For only the second time, a major credit rating agency has downgraded the U.S.’s rating. Fitch moved that long term rating from AAA to AA+. Other major agencies continue to have the U.S. at their highest rating.
While many financial analysts and economists have downplayed the immediate implications of the move, and questioned the reasoning behind it, the warning here should be inescapable. Beyond an initial dip in the stock market, this announcement should serve as a wakeup call that the federal government’s poor fiscal management has real and mounting consequences.
According to Fitch, the downgrade “reflects the expected fiscal deterioration over the next three years, a high and growing general government debt burden, and the erosion of governance relative to AA and AAA rated peers over the last two decades that has manifested in repeated debt-limit standoffs and last-minute resolutions.”
Along with recent debt ceiling drama, Fitch also cited the Jan. 6 attack as part of that erosion.
Cue the additional news this week that House Republicans worry some in their ranks might actually welcome a government shutdown in the event that Congress fails to reach (another) last-minute spending deal when they return from their August break. It’s almost as if these potential shutdown celebrants heard “erosion of governance” and thought, “We’re on it!”
With or without the Fitch downgrade, there should be little doubt that the constant budgetary drama — including the seemingly endless reruns of the “shutdown or no shutdown” charade that plays on loop at nearly every fiscal deadline — has a damaging impact on this nation’s finances. Whether it is nonstop shutdown politics and the instability and inflexibility it brings to federal spending, or debt ceiling hostage taking, the uncertainty adds up along with mounting debt.
Unfortunately, the White House also couldn’t seem to help themselves in proving Fitch’s point when responding to the downgrade. They simultaneously lashed out at Fitch for a downgrade that Press Secretary Karine Jean-Pierre said “defies reality” while blaming Republicans for the situation. The West Wing can’t seem to decide: is it no big deal, or is it Republicans’ fault? This reflexive finger pointing is part of how we wound up here in the first place.
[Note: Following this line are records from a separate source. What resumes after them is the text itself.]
With r²SCAN+rVV10, we obtain for initially bare RuAl(110), after adsorbing 1.0 F per nm² (1.00 nm² cell) (remark: from a provisional projection; r2SCAN+rVV10's magnetism here may be an artefact) a mean F-Ru ICOHP (added F bonded to 1 Al and 2 Ru) of -0.66 eV, a mean F-Ru bond order ICOBI (added F bonded to 1 Al and 2 Ru) of 0.09, a mean F-Al ICOHP (added F bonded to 1 Al and 2 Ru) of -5.83 eV and a mean F-Al bond order ICOBI (added F bonded to 1 Al and 2 Ru) of 0.45.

{"compound": "ScMg₂Cu", "space_group": "I4/mmm, #139", "system": "spin-orbit: if heavy", "method": "r²SCAN", "resistivity at 300 K of a square wire 8 nm wide in r2SCAN, with any correction for spin-orbit coupling [μΩ cm]": 31.8}
{"compound": "Zr₆ON₂", "space_group": "Pnnm, #58", "method": "r²SCAN", "resistivity at 300 K of a square wire 8 nm wide in r2SCAN, with any correction for spin-orbit coupling [μΩ cm]": 135.6, "Drude lifetime of the electrons at 300 K in r2SCAN, with any correction for spin-orbit coupling [fs]": 6.8, "phonon-limited resistivity at 77 K by Ziman's formula [μΩ cm]": 15.98, "plasma energy in r2SCAN, with any correction for spin-orbit coupling [eV]": 2.25, "rise of the phonon-limited resistivity with temperature at 300 K in r2SCAN, with any correction for spin-orbit coupling [% per K]": 0.399, "ratio of the highest to the lowest resistivity by direction in r2SCAN, with any correction for spin-orbit coupling": 2.04}
{"compound": "BaNiGe", "space_group": "Pnma", "method": "r²SCAN", "resistivity at 300 K of a square wire 8 nm wide in r2SCAN, with any correction for spin-orbit coupling [μΩ cm]": 100.4, "Drude lifetime of the electrons at 300 K in r2SCAN, with any correction for spin-orbit coupling [fs]": 11.1, "phonon-limited resistivity at 77 K by Ziman's formula in r2SCAN, with any correction for spin-orbit coupling [μΩ cm]": 24.96, "plasma energy in r2SCAN, with any correction for spin-orbit coupling [eV]": 1.86, "rise of the phonon-limited resistivity with temperature at 300 K in r2SCAN, with any correction for spin-orbit coupling [% per K]": 0.350, "ratio of the highest to the lowest resistivity by direction in r2SCAN, with any correction for spin-orbit coupling": 2.85}
{"compound": "Sr₄Zn₃Si₅", "space_group": "P6₃/mmc, #194", "system": "spin-orbit: if heavy", "method": "r²SCAN", "resistivity at 300 K of a square wire 8 nm wide in r2SCAN, with any correction for spin-orbit coupling [μΩ cm]": 118.5}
First-principles data

Rb2CrSe3 (space group C2/c) / r2SCAN / computed direct gap Eg^dir 0.24 eV
GaTeCl (space group Pnnm) / HSE06 / computed direct gap Eg^dir 2.99 eV
magnesium gold tin sulfide MgAu2SnS4 (space group P2, #3) / HSE06 / computed direct gap Eg^dir 2.43 eV / computed energy gap including spin-orbit interaction 2.14 eV
copper gold aluminum sulfide CuAuAl2S4 (space group I-42m, #121) / HSE06 / computed direct gap Eg^dir 2.15 eV / crystallographic density Dx 4.66 g/cc / E_hull (compound itself excluded from the hull) 93 meV/atom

DFT results

LaZn2 (space group P6/mmm, #191), shear strain of +0.75% between the [1-100] and [0001] directions; PBE+D3(BJ); density of states N(E) averaged over approximately EF ± 0.2 eV 0.829 states/eV per atom; average Fermi velocity 4.009 10⁵ m/s
ordered In0.5Ga0.5P0.5As0.5 (space group R3m, #160); MS2 (remark: doubtful: the gap is so narrow that the bands may be crossed or inverted); theoretical minimum direct energy gap 0.052 eV
Y2CrMnO6 (space group P-6m2, #187), (10-10) plane strained biaxially by +2.4%, remaining dimensions unchanged; PBE; mean NN distance 2.042 Å; shortest bond length from Y to its first coordination sphere 2.296 Å; longest Y bond length in the first coordination shell 2.329 Å
ordered Hf0.5Zr0.25Ti0.25N (space group P2/m, #10), (001) in-plane biaxial strain of +1%; PET-OMAD-S (machine-learned potential); strain energy per atom 2.795 meV/atom; half-trace of the in-plane stress tensor (compression negative) 4.039 GPa
W2CoAg (space group Pmmm, #47); LAK (remark: doubtful: it includes the strain energy of another functional's geometry); formation energy from the elements 0.67 eV per atom
BiSbSeTe2 (space group Cm, #8); PET-MAD-S 1.6+D3(BJ) (machine-learned potential); formation energy from the elements -0.25 eV per atom
Li2Y (space group Fd-3m, #227); SevenNet-l3i5 (machine-learned potential); formation energy from the elements 0.09 eV per atom
InAlN2 (space group P3m1), on the lattice of GaAlN2; PBEsol; theoretical band gap 1.49 eV [lab value: Al0.5In0.5N (alloy, wurtzite, P63mc): optical gap = 2.56 eV (film, sputtered on sapphire, degenerate n-type 10^20-10^21 cm-3, Burstein-Moss shifted)]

With r²SCAN, we obtain for BaPtAs2 (space group Cmcm) an average volume per atom of 23.5 Å³ per atom.
With r²SCAN, we obtain for cerium platinum zirconium oxide (Ce6PtZrO15) (space group Fmmm) an average volume per atom of 13.1 Å³ per atom.
Calculations on sodium zirconium carbide (NaZr6C2) (space group R-3m) with r²SCAN yield an average volume per atom of 20.4 Å³ per atom.
With r²SCAN, we obtain for vanadium copper phosphide (VCu7P4) (space group P-43m) an average volume per atom of 13.6 Å³ per atom.
With HSE, we obtain for Sc2Ti2N5H (space group C2) an average volume per atom of 10.3 Å³ per atom.
With HSE, we obtain for GeSiO4 (space group P3121) an average volume per atom of 13.5 Å³ per atom.
Calculations on scandium sesquitelluride (Sc2Te3) (space group R-3m) with r²SCAN yield an average volume per atom of 31.1 Å³ per atom. Measurements on Sc2Te3 (Fddd) find a volume of 29.41 Å³/atom (298 K, diffraction).
With r²SCAN, we obtain for Cu3Pt3Ru4Ir2O24 (space group Cmmm) an average volume per atom of 10.5 Å³ per atom.
With r²SCAN+U, we obtain for geikielite (magnesium titanium trioxide) (space group R-3) an average volume per atom of 10.3 Å³ per atom. Experimentally, MgTiO3 (R-3) has a volume of 10.26 Å³/atom (diffraction).
Calculations on SrLa2Sb5Se4S8 (space group P1) with r²SCAN yield an average volume per atom of 26.6 Å³ per atom.
Calculations on potassium metaniobate (KNbO3) (space group Amm2) with r²SCAN yield an average volume per atom of 13.0 Å³ per atom. Measurements on it find a volume of 12.94 Å³/atom (diffraction).
Calculations on SrLaAlGeO6 (space group R3) with r²SCAN yield an average volume per atom of 11.0 Å³ per atom.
Within DFT-r2SCAN, Ca2MgAsP (Cmc21) is found to have a shear modulus of elasticity of 32.3 GPa, a Young's modulus of 79.3 GPa, a Poisson's ratio ν of 0.23, a mass density of 2.88 g/cm3, a B of 46.6 GPa and a universal elastic anisotropy index of 0.66.
Ag2PdGaF6 (P-1) was studied in DFT-r2SCAN, where its Ga 4p electron count per atom (filled states) equals 0.6, its barycentre of the filled part of the Ga 4p band referenced to the valence band edge Ev equals -6.08 eV, its F 2p electron count per atom (filled states) equals 5.6 and its barycentre of the filled part of the F 2p band referenced to the valence band edge Ev equals -4.82 eV.
Within r2SCAN+SOC, cubic ZrCo4Zn (F-43m, #216) is found to have a spin part of the magnetisation of 0.83 T.
trigonal Gd2CF2 (P-3m1, #164) was studied in r2SCAN shifted to the HSE06 gap, where its calculated absorption edge offset above Eg equals 0.06 eV, its direct-transition absorption onset at α = 10 × 10⁴ cm⁻¹ equals 2.09 eV, its α_direct at λ = 589 nm equals 11 per μm and its ideal solar cell efficiency for a 0.5 μm thick absorber with direct absorption only equals 24.1 %.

Simulation summary

| crystal | symmetry | case | theory | remark | result |
|---|---|---|---|---|---|
| gas-phase dissociative electron attachment e⁻ + SiH2(NEtMe) → SiH2 + NEtMe⁻ | - | - | PBE0-D3(BJ)//ωB97X-D3(BJ) | not checked against measurements | thermodynamic threshold energy at 0 K 2.54 eV |
| Ru(dmbd)(CO)3 adsorbed on Ru(10-15) | - | dmbd: 2,3-dimethylbutadiene | rev-vdW-DF2 | - | d<sub>min</sub>(Ru_ads-Ru_surf) 2.65 angstrom; smallest bond length between C of the adsorbate and Ru of the surface 2.04 angstrom; smallest bond length between O of the adsorbate and Ru of the surface 2.14 angstrom; maximum Ru–C bond distance in the adsorbate 2.27 angstrom; r<sub>max</sub>(C–C), adsorbate-internal bonds 1.50 angstrom; maximum C–O bond distance in the adsorbate 1.32 angstrom |
| surface obtained from bare a-InGaZnO<sub>4</sub> by exchanging 6.0 O per nm² for 2 Cl apiece | - | removal of one surface atom as GaCl3(g), 1.16 nm² slab cell | rev-vdW-DF2//r2SCAN+rVV10 | not checked against measurements; a rebuilt layer, which a real surface needn't reach; an upper bound; one patch of a glass that a learned potential made | removal energy at the easiest site found, with any ligands taken from the surface 0.47 eV |
| gas-phase reaction AlEt3 → AlEt2 + Et | - | - | CCSD(T)//PBE0-D3(BJ) | not checked against measurements | bond dissociation enthalpy, ΔH_298 320.1 kJ mol⁻¹ |
| Si(111)-H surface | - | reaction BH3(g) + H* → BH2* + H2(g) (exchange with a surface group; the two bonds swap partners) at a surface Si atom, in-plane supercell area 1.15 nm² | RPBE//r2SCAN+rVV10 | not checked against measurements | pre-reaction adsorption energy, negative when bound -0.43 eV; reaction energy after desorption of the gaseous product, relative to the separated reactants 0.15 eV |
| amorphous SiO<sub>2</sub> with a surface OH density of 4.1 nm⁻² | - | etch step (*O)2SiCl2 + HCl(g) → (*O)SiCl3 + *OH (HCl breaking the Si-O back bond; once the site has reacted with 1 HCl), site: Si, initial bonds: O 1.60 Å, O 1.61 Å, Cl 2.03 Å, Cl 2.04 Å, bond broken: 1.61 Å, cell area: 1.45 nm² | transition-state theory on HSE06-D3(BJ)//r2SCAN+rVV10 | r2SCAN+rVV10 missed its lab check on barriers; one patch of a glass that a learned potential made; one site of one small amorphous model; the surface is metastable, as it has a lower form | common logarithm of the rate in s⁻¹ per empty site for crossing the barrier from the gas at 1 Torr and 25 °C -15.9; common logarithm of the rate in s⁻¹ per empty site for crossing the barrier from the gas at 1 Torr and 250 °C -8.2; common logarithm of the rate in s⁻¹ per empty site for crossing the barrier from the gas at 1 Torr and 600 °C -4.0; log10 of the rate constant in s⁻¹ for reaction from the adsorbed state at 25 °C -13.0; log10 of the rate constant in s⁻¹ for reaction from the adsorbed state at 250 °C -2.4; log10 of the rate constant in s⁻¹ for reaction from the adsorbed state at 600 °C 3.2 |
| Σ27 (552)[1-10] symmetric tilt grain boundary in CsCl-type RuAl | - | - | PBEsol + Landauer transport | the same calculation in r2SCAN missed its lab check on pure metals' clean boundaries; its magnetic state is unsure | Sharvin-corrected specific resistance 1.26 fΩ m²; 1 − T̄ (T̄ = mean electron transmission probability) 63.5 %; specific Landauer conductance (per unit area) 0.5029 ×10¹⁵ S/m² |
| Σ25 (710)[001] symmetric tilt grain boundary in bcc Ta | - | - | PBEsol + spin-orbit coupling + Landauer transport | the same calculation in r2SCAN missed its lab check | Sharvin-corrected specific resistance 0.436 fΩ m²; 1 − T̄ (T̄ = mean electron transmission probability) 44.1 %; specific Landauer conductance (per unit area) 1.011 ×10¹⁵ S/m² |
| baddeleyite-type hafnium oxide | - | Ti at an interstitial site (Ti<sub>i</sub>), net charge +4 e | r2SCAN meta-GGA | - | Bader effective charge of an individual O atom at a distance of 3.9 Å from the defect center -1.33 e; Bader effective charge of an individual O atom at a distance of 4.4 Å from the defect center -1.30 e |
| amorphous In-Ga-O with In:Ga = 1:2 | - | Ga atom (bonded to 4 O; 3.34 Å from the defect) at interstitial H (charge +1; as a hydroxyl; nearest metals Ga at 2.5 Å, Ga at 2.5 Å, Ga at 2.7 Å, Ga at 3.3 Å and Ga at 3.5 Å) | r2SCAN meta-GGA | such values missed their lab check; a learned potential made the glass | ⁷¹Ga QCC (C_Q) 29.1 MHz; quadrupolar asymmetry parameter η<sub>Q</sub> 0.71 |
| Al<sub>2</sub>O<sub>3</sub> film on a cation-terminated (001) In<sub>0.5</sub>Ga<sub>0.5</sub>As substrate | - | Al atom (bonded to 4 O at 1.85 to 1.92 Å; 2.0 Å from the defect's centre; 4.6 Å into the amorphous Al2O3 from the interface) at an O vacancy (charge 0; 4.5 Å into the amorphous Al2O3 from the interface) in a stack | r2SCAN ΔSCF on HSE06 geometries | atoms' shifts narrowly missed their lab check; one small model of the interface; the alloy is an ordered stand-in; the frozen core made Al's shifts 12% off in test molecules | defect-induced shift in the Al 2p binding energy of the same atom -0.56 eV |
| gas-phase dissociation Si(OH)2(OEt)2 → Si(OH)(OEt)2 + OH | - | - | r2SCAN-D4//ωB97X-D3(BJ) | not checked against measurements | bond dissociation energy at 0 K 5.62 eV |
| zero-bias MIM junction of FE Hf<sub>0.5</sub>Zr<sub>0.5</sub>O<sub>2</sub>(001) (Pca2_1) with Rh(110) on both sides | - | 8 cation planes thick, ordered alloy, fcc Rh strained to fit the film, abrupt single-domain model, polarization counted from cubic fluorite, polarized from bottom to top, with one O vacancy in the outermost layer at the top interface, one per 79 Å², neutral cell, planes counted from the interface that the polarization points away from | r2SCAN+rVV10 | not checked against measurements | plane-resolved DOS at E = E<sub>F</sub> in cation plane no. 1 0.047 per eV per cation; plane-resolved DOS at E = E<sub>F</sub> in cation plane no. 2 0.0042 per eV per cation; plane-resolved DOS at E = E<sub>F</sub> in cation plane no. 3 0.00022 per eV per cation; plane-resolved DOS at E = E<sub>F</sub> in cation plane no. 4 1.7e-05 per eV per cation; plane-resolved DOS at E = E<sub>F</sub> in cation plane no. 5 4e-05 per eV per cation; plane-resolved DOS at E = E<sub>F</sub> in cation plane no. 6 0.00044 per eV per cation |
| OH adsorbed on bare hexagonal La2O3(0001) | - | coverage 0.83 per nm², intact | rev-vdW-DF2//r2SCAN+rVV10 | not checked against measurements | adsorption energy (negative if bound) -1.69 eV |
| NiAl | Pm-3m | in shear on (112) along [-1-11], other stresses relaxed | r2SCAN meta-GGA | this method missed its lab check | theoretical strength in shear τ<sub>th</sub> (first local maximum of the Cauchy stress) 8.38 GPa; theoretical shear strength normalised by the shear modulus 0.153 |
| a-InGaZnO (In:Ga:Zn = 2:3:1) | - | Ga atom (bonded to 4 O at 1.89 Å), pristine, quenched model 1 | LAK on r2SCAN geometries | such values missed their lab check; a learned potential made the glass | ⁷¹Ga QCC (C_Q) -20.9 MHz |
| the reaction SiHBr* → SiH* + Br* on Si-terminated TiSi(210) (axes b < c < a) | - | - | harmonic transition-state theory on rev-vdW-DF2 | this method missed its lab check on barriers | decadic logarithm of the forward rate coefficient in s⁻¹ at 200 °C 11.1; decadic logarithm of the forward rate coefficient in s⁻¹ at 300 °C 11.4; decadic logarithm of the forward rate coefficient in s⁻¹ at 400 °C 11.6; log₁₀(k_−1/s⁻¹), reverse step, per site with θ = 1 for each reacting adsorbate, T = 300 °C 11.5 |
| isolated Cu⁰–Re⁰ atom pair | - | lowest-energy state found, separate α and β spatial orbitals | scalar-relativistic r2SCAN | - | net unpaired electron count at an internuclear distance of 0.35 Å 0.00; net unpaired electron count at an internuclear distance of 0.4 Å 0.00; net unpaired electron count at an internuclear distance of 0.45 Å 0.00; net unpaired electron count at an internuclear distance of 0.5 Å 0.00; net unpaired electron count at an internuclear distance of 0.7 Å 2; net unpaired electron count at an internuclear distance of 0.8 Å 2 |
| reactant complex of the gas-phase reaction HfCpCl3 + SiF(OH)(OSiH3)2 → Hf(OSiF(OSiH3)2)CpCl2 + HCl | - | singlet; second reactant: a molecular model of a silanol beside a fluoride; surface modeled: silica | ωB97X-D3(BJ) | - | S − S(separated reactants) at 298 K and 1 bar -233.1 J/(mol K); Hirshfeld charge of the first reactant fragment -0.04 e |
| Mo(110) surface with a 1/2 ML (2×1) oxygen overlayer in threefold sites | - | surface Mo atom (bonded to O and 10 Mo, and to O of the adsorbate; 1.1 Å below the adsorbate-free surface's top heavy atom) beside intact adsorbed SiMe3(OMe), surface coverage 0.89 nm⁻² | RPBE ΔSCF on r2SCAN+rVV10 geometries | its lab check passed, but had no case like this; at best metastable, as a reacted form is lower | Mo 3d5/2 BE (vs. E<sub>F</sub>, one-point calibration to experiment) 228.14 eV; Mo 3d5/2 BE shift from the substrate signal 0.24 eV |
| organosilica glass (SiCOH) with Si:CH3 = 3:2 (model composition Si<sub>27</sub>C<sub>18</sub>O<sub>45</sub>H<sub>54</sub>) | - | one H2O molecule, at one supercell's bottleneck, with a closest H–O contact of 2.07 Å and its centre 1.61 Å from the nearest atom of the empty host | PBE0-D3(BJ) on r2SCAN+rVV10 geometries | not checked against measurements; the glass is a bond-switching model; a lower path may be missing | permeation barrier (highest point on the lowest-barrier path through the glass, relative to the free gas) -0.07 eV; E<sub>a</sub> for diffusion (highest transition state on the easiest route through the glass vs. the most stable site) 0.32 eV |
| gaseous LaI3 | - | name: lanthanum triiodide | ωB97M-V//ωB97X-D3(BJ) | - | La 5d contribution to the orbital occupied by the extra electron at the optimized anion geometry 62 %; La 6s contribution to the orbital occupied by the extra electron at the optimized anion geometry 33 %; residual weight of the relaxed anion's extra-electron orbital after projecting out the occupied free-atom shells 6 %; RMS radius of the excess-electron orbital in the relaxed anion 2.2 angstrom |
| an N vacancy near the interface of Si2N2O on Si(001) | - | 2.6 Å into the amorphous Si2N2O from interface 2, at a site bonded to 3 Si | r2SCAN meta-GGA | one site in one model; the defect moves or rebonds away from this site; a lower state of another sort isn't counted; the same calculation in HSE06 missed its lab check | trap energy E<sub>T</sub> − E<sub>V</sub> for the +1/0 transition, referenced to the Si valence band 0.58 eV |
| gaseous WF2(OH)⁺ | - | singlet, cation of: difluoro(hydroxo)tungsten | ωB97X-D3(BJ) | a ground state's spin is unsure | zero-point energy correction 0.466 eV; lowest harmonic vibrational frequency 126 cm^-1; highest normal-mode frequency (harmonic) 3784 cm^-1 |
| Mo((CH3)3CN)(N(CH3)2) adsorbed on Si-terminated hexagonal MoSi2(10-11) | - | - | RPBE//rev-vdW-DF2 | the same calculation in rev-vdW-DF2 missed its lab check | formation energy (reference phases: Mo(s), CH<sub>4</sub>(g), NH<sub>3</sub>(g), H<sub>2</sub>(g)) 6.62 eV |
| isolated Nb atom on unsupported graphene with a divacancy whose rim has 4 C sites occupied by O | - | - | RPBE on r2SCAN+rVV10 geometries | not checked against measurements; a trap on the path costs more to leave; leaving the opening costs more | out-of-plane migration barrier through the layer from the landing site 0.24 eV |
| HfAl<sub>2</sub>O<sub>5</sub> in the amorphous state | - | reaction Al-O + H2O → Al-OH + H-O of one molecule with one Al-O bond, single reaction site chosen for low E<sub>TS</sub> and low E<sub>product</sub>, 1.73 Å bond, first shell of attacked Al: 4 O, of leaving O: 3 Al, θ at O = 116° and 125° relative to the bond | r2SCAN on r2SCAN+rVV10 geometries | the same calculation in r2SCAN+rVV10 missed its lab check on reaction energies; a learned potential made the glass; other bonds change too; the search is unsure in glasses with a metal; the molecule falls apart with next to no barrier; the attacked bond doesn't fully break | reaction energy ΔE referenced to the isolated molecule and the bare glass, negative if favorable -0.65 eV |
| cubic iridium | No. 225 | hydrostatic tensile loading | r2SCAN meta-GGA | past the first instability in r2SCAN | deformation energy at mean linear strain ε<sub>m</sub> = 8% 704.2 meV atom⁻¹; deformation energy at mean linear strain ε<sub>m</sub> = 10% 1019.0 meV atom⁻¹; deformation energy at mean linear strain ε<sub>m</sub> = 12% 1360.5 meV atom⁻¹; deformation energy at mean linear strain ε<sub>m</sub> = 14% 1719.1 meV atom⁻¹; deformation energy at mean linear strain ε<sub>m</sub> = 16% 2086.7 meV atom⁻¹; deformation energy at mean linear strain ε<sub>m</sub> = 18% 2457.4 meV atom⁻¹ |
| the gas-phase ligand exchange TaI5 + Si2H6 → TaHI4 + SiH3SiH2I | - | - | PW6B95-D3(BJ)//ωB97X-D3(BJ) | not checked against measurements | ΔH‡(298 K) relative to separated reactants on the singlet surface 46.9 kJ mol⁻¹ |
| gaseous Ni(MeCp)(allyl)⁺ | - | doublet, rearranged, cation of: (allyl)(methylcyclopentadienyl)nickel | ωB97X-D3(BJ) | - | stockholder (Hirshfeld) charge on Ni 0.30 e; integrated spin density on the Ni atom (Hirshfeld partitioning) 0.93 |
| 4H-silicon carbide | - | pair made of substitutional F on the C site and substitutional B on the C site (F<sub>C</sub>–B<sub>C</sub>), ground-state structure at each charge state q | HSE06 hybrid DFT | its two charges lie on unlike sites or axes; not checked against measurements | defect level E(+2/0) − E<sub>v</sub>, hydrostatic strain with ΔV/V₀ = -1.5% 1.448 eV; defect level E(+2/0) − E<sub>v</sub>, hydrostatic strain with ΔV/V₀ = +1.5% 1.457 eV; defect level E(+2/0) − E<sub>v</sub>, (001) biaxial strain of -2% 1.233 eV; defect level E(+2/0) − E<sub>v</sub>, (001) biaxial strain of +2% 1.463 eV; CTL (+2/0) from the valence band edge at -1% strain, [100] uniaxial loading, most favourable orientation 1.289 eV; CTL (+2/0) from the valence band edge at +1% strain, [100] uniaxial loading, most favourable orientation 1.401 eV |
| elementary step H<sub>2</sub>O* → OH* + H* on the Si termination of CoSi<sub>2</sub>(111) at 10.8 nm⁻² O precoverage | - | slab cell with a surface area of 1.12 nm² | optB88-vdW//rev-vdW-DF2 | the same calculation in rev-vdW-DF2 missed its lab check on clean surfaces' barriers; the layer has a lower arrangement that the search missed; the barrier may be too high, as the path starts above the reactants' lowest state; the surface itself rearranges; counts from the reactant's rearranged layer; the top may be too high, as its layer is in a higher form than the reactant's; may include a further rebuilding of the surface | E<sub>TS</sub> relative to the gas-phase reactant 0.91 eV; transition-state energy relative to that on the clean surface, both referenced to the gas phase 0.83 eV |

Nobody needs to convince us that Jan. 6 was a precarious moment for our democracy with impacts continuing to ripple through our society, including this week’s indictment of Donald Trump on charges related to his entrenched denial that he lost the 2020 election. Or that the Trump -era tax cuts were an unrealized promise that helped grow the debt. Or that raising the debt limit to pay bills the U.S. has already incurred is basic fiscal responsibility, and that the full faith and credit of the country should not be used as a bargaining chip.
However, we didn’t amass over $32 trillion in federal debt or come to rely on a splintered federal funding process solely through Republican extremism. It hasn’t helped along the way, surely, but these have been bipartisan failures decades in the making. President Joe Biden should know, he’s been there for many of them, and it’s counterproductive for his White House to pretend otherwise.
“Today’s downgrade should be a wake-up call — we need to get our country’s fiscal and political house in order. The United States economy remains strong, but we are on an unsustainable trajectory,” Maya MacGuineas, the president of the Committee for a Responsible Federal Budget, said in an Aug. 1 statement. “As Fitch points out, our national debt is high, deficits are rising rapidly, interest costs are consuming an increasing share of revenue, and we have numerous major fiscal challenges on the horizon. We also came far too close to default during the last debt limit debate.”
Republicans and Democrats alike must work to right the ship, not with shutdown nihilism or reflexive finger pointing, but by taking a hard look in the mirror and taking a hard look at the fractured process that has helped get us to this point. That means passing funding bills on time (as Senate appropriators like Sen. Susan Collins, at least, have started to do). It means not treating every deadline or cliff as an opportunity for political leverage. And ultimately it means reducing spending and increasing revenues.
Some of it is boring, some of it is unpopular, but all of it is possible.